EPrints irstats versus Google Analytics
January 12, 2012 in Uncategorized by Bernard Scaife
I am being asked about statistics which is never a good thing. We have both the traditional IRstats package running and are using Google Analytics on our repository. However, they appear to give different results and we’d like to know why so we can get a better understanding of what is being counted.
GA has been tracking pdf downloads using their asynchronous code from at least 1 Oct 2011. In GA, we downloaded a list of all pdfs downloaded between Oct 1 2011 and 18 Dec 2011.In irstats, I downloaded monthly download counts of papers for Oct 1 2011 and 18 Dec 2011.

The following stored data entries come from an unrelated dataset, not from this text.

{"compound": "reaction SiN(C(CH3)(NCH3))(CH3)* → Me-amd* + Si* on Si-terminated MnP-type RhSi(011) (axes b < a < c)", "system": "Me-amd: N,N'-dimethylacetamidinate", "method": "rev-vdW-DF2", "N-Si distance in the transition state (breaking bond) [Å]": 2.18, "magnitude of the transition state's imaginary frequency (rigid slab) [cm-1]": 118, "net Bader charge on the adsorbate in the transition state [e]": -0.09, "zero-point correction to the forward barrier [eV]": -0.04}
{"compound": "low-density a-InGaZnO₄ (ρ = 4.75 g/cm³)", "system": "O atom (bonded to 1 In, 1 Ga and 2 Zn at 1.86 to 2.34 Å), pristine, quenched model 8", "method": "LAK on r2SCAN geometries", "remark": "such values missed their lab check; a learned potential made the glass", "quadrupole coupling C_Q of ¹⁷O [MHz]": 2.66}
{"compound": "the gas-phase ion-pair formation e⁻ + SiH3(Me-amd) → SiH3⁺ + Me-amd⁻ + e⁻", "system": "Me-amd: N,N'-dimethylacetamidinato", "method": "ωB97M-V//ωB97X-D3(BJ)", "remark": "not checked against measurements", "thermochemical threshold energy at 0 K [eV]": 10.24}
{"compound": "zincblende AlSb", "system": "Al-site Ge (Ge_Al)", "method": "r2SCAN+rVV10", "remark": "this charge state isn't settled", "distance from the Ge atom to its nearest neighbour, Sb (charge 0) [Å]": 2.71, "displacement of the Ge atom from the lattice site (charge 0) [Å]": 0.04, "distance from the Ge atom to its nearest neighbour, Sb (charge -1) [Å]": 2.72, "displacement of the Ge atom from the lattice site (charge -1) [Å]": 1.78}
{"compound": "the reaction IrCp(CO)2(g) + Al(CH3)3(g) + H2(g) → IrAl(s) + CpH(g) + 1/3 C2H2(g) + 2 CO(g) + 7/3 CH4(g)", "method": "ωB97M(2) with measured sublimation enthalpies and rev-vdW-DF2's formation energy of the solid", "remark": "the same calculation in ωB97M-V missed its lab check", "reaction enthalpy at 298 K [eV]": -0.65}
{"compound": "one adsorbed Pt atom on an W(110) substrate", "method": "DFT (PBEsol)", "remark": "the same calculation in r2SCAN+rVV10 missed its lab check on barriers", "hopping diffusion barrier in the easiest direction [eV]": 0.636}
{"compound": "the gas-phase ion-pair formation e⁻ + In(allyl)Me → In(allyl)⁺ + CH3⁻ + e⁻", "method": "PBE0-D3(BJ)//ωB97X-D3(BJ)", "remark": "not checked against measurements", "thermochemical threshold energy at 0 K [eV]": 7.73}
{"compound": "TiSi₂", "space_group": "Fddd", "system": "Ti-site Pd (Pd_Ti)", "method": "PBEsol on r2SCAN geometries", "remark": "not checked against measurements", "solution energy (against bulk Pd and bulk Ti) [eV]": 1.50}
{"compound": "gaseous indium tribromide (InBr3)", "system": "In atom (bonded to 3 Br), molecule in isolation", "method": "PBEsol ΔSCF on r2SCAN+rVV10 geometries", "remark": "its lab check passed, but lacked some of these elements", "core-level In 3d5/2 binding-energy shift (relative to In bonded to 3 C in gaseous InMe3) [eV]": 2.27}
{"compound": "bare monoclinic HfO2(001)", "system": "ordered monolayer of the carboxylic acid C5H10O2 (R-COOH → RCOO* + H*, R = butyl, H* on a surface anion)", "method": "r2SCAN+rVV10 on rev-vdW-DF2 geometries", "remark": "this kind of calculation missed its lab check; at one density or more, includes a rearrangement of the surface", "packing density with the lowest energy per molecule (out of 2.53 and 3.79) [molecules/nm²]": 2.53}
{"compound": "gaseous AlCl3(NH3)⁺", "system": "doublet, cation of: amminetrichloroaluminium", "method": "ωB97X-D3(BJ)", "largest Cl-Al-N angle [degrees]": 109}
{"compound": "gaseous GaH2(OiPr)⁻", "system": "doublet, anion of: dihydrido(isopropoxo)gallium", "method": "ωB97X-D3(BJ)", "zero-point energy [eV]": 2.974}
{"compound": "the gas-phase dissociative ionization e⁻ + CF2BrCF2Br → CF2Br⁺ + CF2Br + 2 e⁻", "system": "parent molecule: 1,2-dibromotetrafluoroethane", "method": "PBE0-D3(BJ)//ωB97X-D3(BJ)", "thermochemical threshold energy at 0 K [eV]": 11.89}
{"compound": "MgO", "space_group": "Fm-3m", "system": "Mg-site K (K_Mg), net charge -1 per defect, number density 1 x 10^20/cm^3, scattering by free charge carriers excluded", "method": "PBEsol (partly with r2SCAN force constants) + T-matrix and Boltzmann transport", "remark": "the same calculation in r2SCAN missed its lab check on dopants that give free carriers; the defect's scattering is probably a little low", "reduction of the lattice thermal conductivity at 300 K [%]": 21, "added thermal resistivity at 300 K [m K/kW]": 4.8}
{"compound": "gaseous Sb(SiH3)⁺", "system": "cation of: (silyl)antimony", "method": "ωB97M-V//ωB97X-D3(BJ)", "ground-state spin multiplicity": 2}
{"compound": "clean (111) facet of Ir", "system": "aniline adsorbed, 1.02 nm² periodic slab, gas held at 10 Pa", "method": "transition-state theory on rev-vdW-DF2//r2SCAN+rVV10", "remark": "this method missed its lab check on desorption", "log10 of the equilibrium fractional coverage by the intact molecule, ignoring reactions (250 °C)": 0.0}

First-principles data

Task: estimate the MACE-MPA-0+D3(BJ) (machine-learned potential) result for SnSeS (No. 156).
Answer: volume 24.0 Å³/atom

Task: estimate the GFN1-xTB (tight binding) result for ordered PbS0.25Se0.5Te0.25 (No. 25) ((001) plane strained biaxially by -4.5%).
Answer: volume 27.7 Å³/atom

Task: estimate the MACE-MPA-0 (machine-learned potential) result for Li4Sb3Br3 (No. 8).
Answer: volume 30.8 Å³/atom

Q: What does PBE+U give for Ni3AsF12 (Im-3m)?
A: The volume is 14.4 Å³/atom.

Task: estimate the GGA-PBE result for LiNaO (No. 139).
Answer: volume 14.8 Å³/atom

Task: estimate the DFT-LDA result for YGa2AlN4 (No. 6).
Answer: volume 12.4 Å³/atom

Q: What does r²SCAN give for Cd2ZnSe3 (No. 119)?
A: The volume is 26.7 Å³/atom.

Task: estimate the PET-MAD-S 1.6+D3(BJ) (machine-learned potential) result for InGaAlN3 (No. 156) ((0001) plane strained biaxially by +1.5%).
Answer: volume 12.5 Å³/atom

Task: estimate the PET-OMAD-S (machine-learned potential) result for ordered In1.5Ga1.5N2As (No. 156) ((10-10) plane strained biaxially by -0.5%).
Answer: volume 16.9 Å³/atom

Q: What does GFN1-xTB (tight binding) give for clausthalite (PbSe) (+0.8% strain applied along the [110] axis)?
A: The volume is 26.0 Å³/atom.
As measured, unstrained PbSe (Fm-3m) has a volume of 28.71 Å³/atom (diffraction).

Task: estimate the PET-MAD-S 1.6 (machine-learned potential) result for Be2Mn (P63/mmc) (+1.6% biaxial strain in the (0001) plane).
Answer: volume 8.4 Å³/atom

Task: estimate the GGA-PBEsol result for WTiGe2 (No. 25).
Answer: volume 15.4 Å³/atom

Q: What does GGA-PBEsol give for AgCuGa2Se4 (I-4)?
A: The volume is 23.1 Å³/atom.

Q: What does revPBE+D3(BJ) give for In3GaP4 (Amm2) (Amm2 order)?
A: The volume is 24.0 Å³/atom.

Task: estimate the PET-OMat-S (machine-learned potential) result for Sc3V3Tl2C2 (No. 115).
Answer: volume 16.2 Å³/atom

Q: What does GGA-PBE give for MnP-type RhGe?
A: The volume is 15.5 Å³/atom.
When it is measured, the volume is 15.01 Å³/atom (diffraction).

Q: What does r²SCAN give for In2GaS3 (No. 71)?
A: The volume is 21.3 Å³/atom.

Q: What does PBE+D3(BJ) give for MgHgSe10 (C2/m)?
A: The volume is 24.8 Å³/atom.

Q: What does GFN1-xTB (tight binding) give for zinc-blende InAs (F-43m) (+1.5% uniaxial strain along [111])?
A: The volume is 28.3 Å³/atom.
Experimentally, unstrained InAs (F-43m) has a volume of 27.79 Å³/atom (diffraction).

Task: estimate the GGA-PBEsol result for ordered Ge0.4Si0.6 (No. 160) ((0001) plane strained biaxially by +3%).
Answer: volume 22.1 Å³/atom

Task: estimate the TPSS result for BaAgAs (No. 194) (+1.5% strain applied along the [0001] axis).
Answer: volume 28.0 Å³/atom
Experiment gives unstrained BaAgAs (P63/mmc) a volume of 27.32 Å³/atom (diffraction).

Task: estimate the SevenNet-0 (machine-learned potential) result for ordered Cd0.75Hg0.25Te (No. 6) (+3% strain applied along the [010] axis).
Answer: volume 36.8 Å³/atom

Q: What does PET-OMat-S (machine-learned potential) give for Ru11Rh (No. 38) ((010) plane strained biaxially by -1.2%)?
A: The volume is 13.6 Å³/atom.

Q: What does Tersoff (force field) give for ordered Ge0.1875Si0.8125 (No. 6) ((001) plane strained biaxially by -1.5%)?
A: The volume is 20.0 Å³/atom.

Q: What does GFN1-xTB (tight binding) give for In3Ga2AlN6 (No. 8) (pressure: 8 GPa)?
A: The volume is 13.7 Å³/atom.

Task: estimate the GGA-PBE result for BiSi2NbO8 (No. 119) (+1.5% strain applied along the [001] axis).
Answer: volume 11.9 Å³/atom

Q: What does GGA-PBE give for zinc-blende InP (F-43m)?
A: The volume is 26.6 Å³/atom.
In experiments on it, the volume is 25.27 Å³/atom (diffraction).

Q: What does GGA-PBE give for Zr2HfTaGe4 (Pmmm) (-0.5% biaxial strain in the (010) plane)?
A: The volume is 18.5 Å³/atom.

Task: estimate the PET-OMat-S (machine-learned potential) result for CoZnO2 (No. 156) (remark: not the ground state).
Answer: volume 12.4 Å³/atom

Task: estimate the GGA-PBE result for MnAs2P2 (No. 15).
Answer: volume 16.9 Å³/atom

Task: estimate the GGA-PBEsol result for ordered Ge0.125Si0.875 (No. 6) (+2.4% strain applied along the [001] axis).
Answer: volume 20.7 Å³/atom

Q: What does GGA-PBEsol give for sphalerite ZnTe?
A: The volume is 27.9 Å³/atom.
Measurements on it find a volume of 28.22 Å³/atom (diffraction).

Crystal, Symmetry, System, Method, Remark, Result, experiment
AlCu4Ag2, "R3m, #160", -, HSE06, doubtful: it includes the strain energy of another functional's geometry, enthalpy of formation 0.06 eV atom⁻¹, -
RhSrO6Br, "P312, #149", -, PBEsol, doubtful, m_e* 1.94 m₀, -
In2Te2ClBr, "Cm, #8", -, HSE06+D3, -, volume per atom 36.9 Å³/atom, -
Cs4Se2TeS3, "Cc, #9", P1 order with 38% unlike pairs, r2SCAN, doubtful: a label or description may not fit the structure that was computed, ΔE relative to the P1 ordered structure (75% unlike pairs) -3.985 meV atom⁻¹, -
Mg4Pt2GaSn, P-6m2, +0.5% uniaxial strain along [1-100], HSE06, -, theoretical electronic band gap 0.00 eV, -
Pb2Si2CGe3, "Cmm2, #35", -, PET-OMAD-S (machine-learned potential), -, softest optical mode frequency at q = 0 (negative if unstable) -106.9 1/cm, -
TlZr5, "P-62m, #189", -, AM05, doubtful: it includes the strain energy of another functional's geometry, energy relative to the Cmmm phase 48.65 meV atom⁻¹, -
ScYCs2Se4, "P-3m1, #164", +3.6% biaxial strain in the (11-20) plane, HSE06, -, volume per atom 32.4 Å³/atom, -
praseodymium oxyselenide (Pr2O2Se), "P-3m1, #164", -, r2SCAN, -, magnetic moment 0.80 μB/atom, -
Ag7Zn3, C2/m, -3% biaxial strain in the (001) plane, r2SCAN, -, DOS within ~0.2 eV of E_F 0.235 states/eV per atom; strain energy 9.981 meV atom⁻¹; mean in-plane stress (negative in compression) -3.187 GPa, -
Fe2B, I4/mcm, spins parallel, LDA, -, DOS within ~0.4 eV of E_F 1.023 states/eV per atom; spin polarisation near the Fermi level 7.32 %; maximum spin magnetic moment on a single atom 1.258 μ_B, "Fe2B (tetragonal CuAl2-type, I4/mcm): ordered moment = 1.9 μB (for Fe)"
TlNaO, "Pmmn, #59", -, vdW-DF-C09, doubtful: it includes the strain energy of another functional's geometry, enthalpy of formation -1.08 eV atom⁻¹, -
UCs2S4, "I4/mmm, #139", -, r2SCAN, -, volumetric mass density 4.433 g/cm^3; mean nearest-neighbour distance 2.839 Å; unit-cell parameter a 5.223 Å; unit cell dimension c 17.36 Å; average first-shell bond length around the S site 2.557 Å, -
xenon (Xe), "Im-3m, #229", -, HSE06+D3, -, volume per atom 72.8 Å³/atom, -
Pt15Fe4Mn, "P4/mmm, #123", -, PET-OMat-S (machine-learned potential), -, Voigt–Reuss–Hill shear modulus 79.39 GPa; E_VRH 210.4 GPa; C11 271.3 GPa; C12 166.2 GPa; C13 165.3 GPa; C33 270.9 GPa, -
BiCl3, Pmmn, -, MACE-MPA-0+D3(BJ) (machine-learned potential), -, volume per atom 28.2 Å³/atom, BiCl3 (Pna21): volume = 27.58 Å³/atom (diffraction)
Mg2SnS4, Fd-3m, -, MACE-MPA-0 (machine-learned potential), -, v_L (polycrystal) 5.578 km s⁻¹; polycrystalline shear wave velocity 2.942 km s⁻¹; Debye temperature from elastic wave velocities 351.6 K, -
VTiO3, "Pm-3m, #221", -, HSE06, not the ground state, DOS within ~0.2 eV of E_F 0.166 states/eV per atom; spin polarisation near the Fermi level 99.98 %; maximum spin magnetic moment on a single atom 1.685 μ_B, -
Sc4AsSe4, "C2/m, #12", -, r2SCAN, -, Debye temperature from elastic wave velocities 364.4 K, -
CI5NS2, "P-1, #2", -, rev-vdW-DF2, -, volume per atom 36.2 Å³/atom, -
ZnKRbS, "F-43m, #216", -, AM05, -, bulk modulus B_0 19 GPa, -
AlMoTi2, "P4/mmm, #123", -, HSE12s, -, DOS within ~0.2 eV of E_F 0.432 states/eV per atom; mean Fermi velocity ⟨v_F⟩ 5.208 10⁵ m/s, -
SnGaPt6, "Fm-3m, #225", at 6 GPa, PBEsol, -, volume per atom 15.0 Å³/atom, -
AgCuGa2Te3Se, Pc, -, PET-MAD-S 1.6+D3(BJ) (machine-learned potential), -, Voigt–Reuss–Hill shear modulus 18.17 GPa; E_VRH 48.72 GPa; highest Γ-point phonon frequency of the simulation cell 235.6 1/cm; ΔE relative to the P1 ordered structure (67% unlike pairs) 29.90 meV atom⁻¹; Voigt-Reuss-Hill Poisson ratio ν_VRH 0.341; v_L (polycrystal) 3.573 km s⁻¹, -
InIrMn2, "F-43m, #216", on the lattice of Mn2CoIn, LDA (VWN), -, DOS within ~0.2 eV of E_F 0.581 states/eV per atom; mean Fermi velocity ⟨v_F⟩ 1.772 10⁵ m/s; spin polarisation near the Fermi level 60.46 %; maximum spin magnetic moment on a single atom 2.934 μ_B, -
C6H11NSe5, P1, at 6 GPa, r2SCAN+D3(BJ), -, m_e* 1.01 m₀, -
TlIn2RbSe4, "P-6m2, #187", -, rSCAN, -, volume per atom 28.0 Å³/atom, -
Mn2BaF6, "P-31m, #162", on the lattice of PbMn2F6, PBEsol, -, maximum spin magnetic moment on a single atom 4.541 μ_B, -
Ga3B3P2Sb4, Cm, -, HSE06, -, theoretical electronic band gap 0.64 eV, -
tungsten hemiboride (W2B), "I4/mcm, #140", -0.75% uniaxial strain along [001], MACE-MPA-0 (machine-learned potential), -, volume per atom 12.3 Å³/atom, unstrained W2B (I4/mcm): volume = 12.26 Å³/atom (diffraction)
WPd2Cu, Fmmm, -, PBEsol, doubtful: it relaxed to a cell whose proportions differ from the given one's by over 8%, DOS within ~0.4 eV of E_F 0.743 states/eV per atom, -
LiNa2SbS4, "I-4, #82", on the lattice of Na2LiSbSe4, r2SCANh, -, theoretical lowest direct band-gap energy E_dir 3.172 eV, -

compound  case  functional  remark  result
gas-phase formation of MoO2(NH2NH)I and HI from MoO2I2 and N2H4 by protonolysis  -  ωB97M-V//ωB97X-D3(BJ)  this method missed its lab check on activation energies  transition-state enthalpy at 298 K (relative to the separated reactants, singlet path, step 1 of 2) -7.0 kJ/mol
the gas-phase protolysis Pt(MeCp)(CH3)3 + HCl → Pt(MeCp)(CH3)2Cl + CH4  -  r2SCAN-D4//ωB97X-D3(BJ)  the same calculation in ωB97M-V missed its lab check on activation energies  transition-state enthalpy at 298 K (relative to the separated reactants, singlet path, step 1 of 2) 90.7 kJ/mol
homogeneous gas reaction MoO2I2 + HCHO → Mo(HCOO)(OH)I2 (addition route)  -  ωB97M-V//ωB97X-D3(BJ)  not checked against measurements  transition-state enthalpy at 298 K (relative to the separated reactants, singlet path, step 2 of 2) 215.1 kJ/mol
gas-phase reaction SiCl(CH3)3 + Si(OCH3)(OSiH3)3 → Si(CH3)3(OSi(OSiH3)3) + CH3Cl  second reactant: a molecular model of a methoxy group; surface modeled: silica  PBE0-D3(BJ)//ωB97X-D3(BJ)  not checked against measurements; one step's saddle wasn't found in DFT  transition-state enthalpy at 298 K (relative to the separated reactants, singlet path, step 2 of 2) 229.5 kJ/mol
metathesis reaction TiI4 + Al(C2H5)3 → Ti(C2H5)I3 + Al(C2H5)2I in the gas phase  -  ωB97M-V//ωB97X-D3(BJ)  not checked against measurements  transition-state enthalpy at 298 K (relative to the separated reactants, singlet path, step 2 of 2) -17.8 kJ/mol
gas-phase reaction SiCl(CH3)3 + Si(CH3)(OSiH3)3 → Si(CH3)4 + SiCl(OSiH3)3  second reactant: a molecular model of a methyl; surface modeled: a low-k organosilicate  PW6B95-D3(BJ)//ωB97X-D3(BJ)  not checked against measurements; another of the model's groups binds in the highest saddle, which may lie too low  transition-state enthalpy at 298 K (relative to the separated reactants, singlet path, step 1 of 2) 215.8 kJ/mol
the gas-phase ligand exchange Ni(CH2CHCH2)Cp + Al(CH3)3 → Ni(CH2CHCH2)(CH3) + Al(CH3)2Cp  -  PBE0-D3(BJ)//ωB97X-D3(BJ)  not checked against measurements  transition-state enthalpy at 298 K (relative to the separated reactants, singlet path, step 1 of 2) 34.6 kJ/mol
gas-phase silyl group transfer between Pt(CH3)2(CO)2 and SiH4 producing Pt(SiH3)(CH3)(CO)2 and CH4  -  CCSD(T)//ωB97X-D3(BJ)  not checked against measurements; its basis overbinds saddles with such heavy atoms, so the barrier is probably too low  transition-state enthalpy at 298 K (relative to the separated reactants, singlet path, step 1 of 2) 87.8 kJ/mol
the gas-phase silylation Ir(EtCp)(cod) + SiH4 → Ir(SiH3)(cod) + EtCpH  EtCpH: 1-ethylcyclopentadiene, cod: 1,5-cyclooctadiene  PBE0-D3(BJ)//ωB97X-D3(BJ)  not checked against measurements  transition-state enthalpy at 298 K (relative to the separated reactants, singlet path, step 1 of 2) 95.1 kJ/mol
the gas-phase reaction Ru(C2H5)Cp(CO)2 + B(OH)(OSiH3)2 → Ru(OB(OSiH3)2)Cp(CO)2 + C2H6  second reactant: a molecular model of boron's hydroxyl; surface modeled: silica  PW6B95-D3(BJ)//ωB97X-D3(BJ)  not checked against measurements  transition-state enthalpy at 298 K (relative to the separated reactants, singlet path, step 2 of 2) 139.6 kJ/mol
the gas-phase oxidative addition RhCl3 + SiH4 → RhH(SiH3)Cl3  -  r2SCAN-D4//ωB97X-D3(BJ)  the same calculation in ωB97M-V missed its lab check on activation energies; a ground state's spin is unsure  transition-state enthalpy at 298 K (relative to the separated reactants, singlet path, step 2 of 2) -69.9 kJ/mol
the gas-phase oxidative addition Ir(CH2CHCH2)(CO)2 + H2 → IrH2(CH2CHCH2)(CO)2  -  PW6B95-D3(BJ)//ωB97X-D3(BJ)  the same calculation in ωB97M-V missed its lab check on activation energies; DFT didn't confirm the whole path  transition-state enthalpy at 298 K (relative to the separated reactants, singlet path, step 1 of 2) 20.9 kJ/mol
the gas-phase ligand exchange IrCp(CO)2 + AlH3 → IrH(CO)2 + AlH2Cp  -  r2SCAN-D4//ωB97X-D3(BJ)  not checked against measurements; one step's saddle wasn't found in DFT  transition-state enthalpy at 298 K (relative to the separated reactants, singlet path, step 1 of 2) 26.5 kJ/mol
metathesis reaction TiI4 + Al(CH3)3 → Ti(CH3)I3 + Al(CH3)2I in the gas phase  -  r2SCAN-D4//ωB97X-D3(BJ)  not checked against measurements; one step's saddle wasn't found in DFT  transition-state enthalpy at 298 K (relative to the separated reactants, singlet path, step 1 of 2) 1.1 kJ/mol
metathesis reaction WF6 + TiCl4 → WClF5 + TiCl3F in the gas phase  -  r2SCAN-D4//ωB97X-D3(BJ)  not checked against measurements  transition-state enthalpy at 298 K (relative to the separated reactants, singlet path, step 1 of 2) 50.5 kJ/mol
the gas-phase ligand exchange NbF5 + Al(CH3)3 → Nb(CH3)F4 + Al(CH3)2F  -  ωB97M-V//ωB97X-D3(BJ)  not checked against measurements  transition-state enthalpy at 298 K (relative to the separated reactants, singlet path, step 2 of 2) -83.9 kJ/mol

Starting with eprints top 10
EPrints monthlydownload counts (screenshot) shows the top 10 papers for the period
And alongside them, here are the equivalent downloads for GA for the top 3
| Eprints id | Eprints downloads | GA downloads | GA (all) |
| 58 (top paper) | 2130 | 9 | 155 |
| 2819 | 900 | 1 | 4 |
| 2050 | 880 | 13 | 21 |
Now the top downloads for GA top 10
| Eprints id | Eprints downloads | GA downloads | GA (all) |
| 1134 (top paper) | 0 | 77 | 292 |
| 6091 | 1 | 75 | 271 |
| 6587 | 3 | 30 | 34 |
So there is no direct correlation between the two systems. Presumably, Irstats should be the more comprehensive as it has access to the server-side for tracking requests for pdfs that are downloaded direct from a search engine result list. GA cannot do this as far as I can see, although in many case, users will click a full eprints record first and *then* download (which will be recorded). However, why do we have situations where GA records more pdfs being downloaded than EPrints? All comments/theories welcome.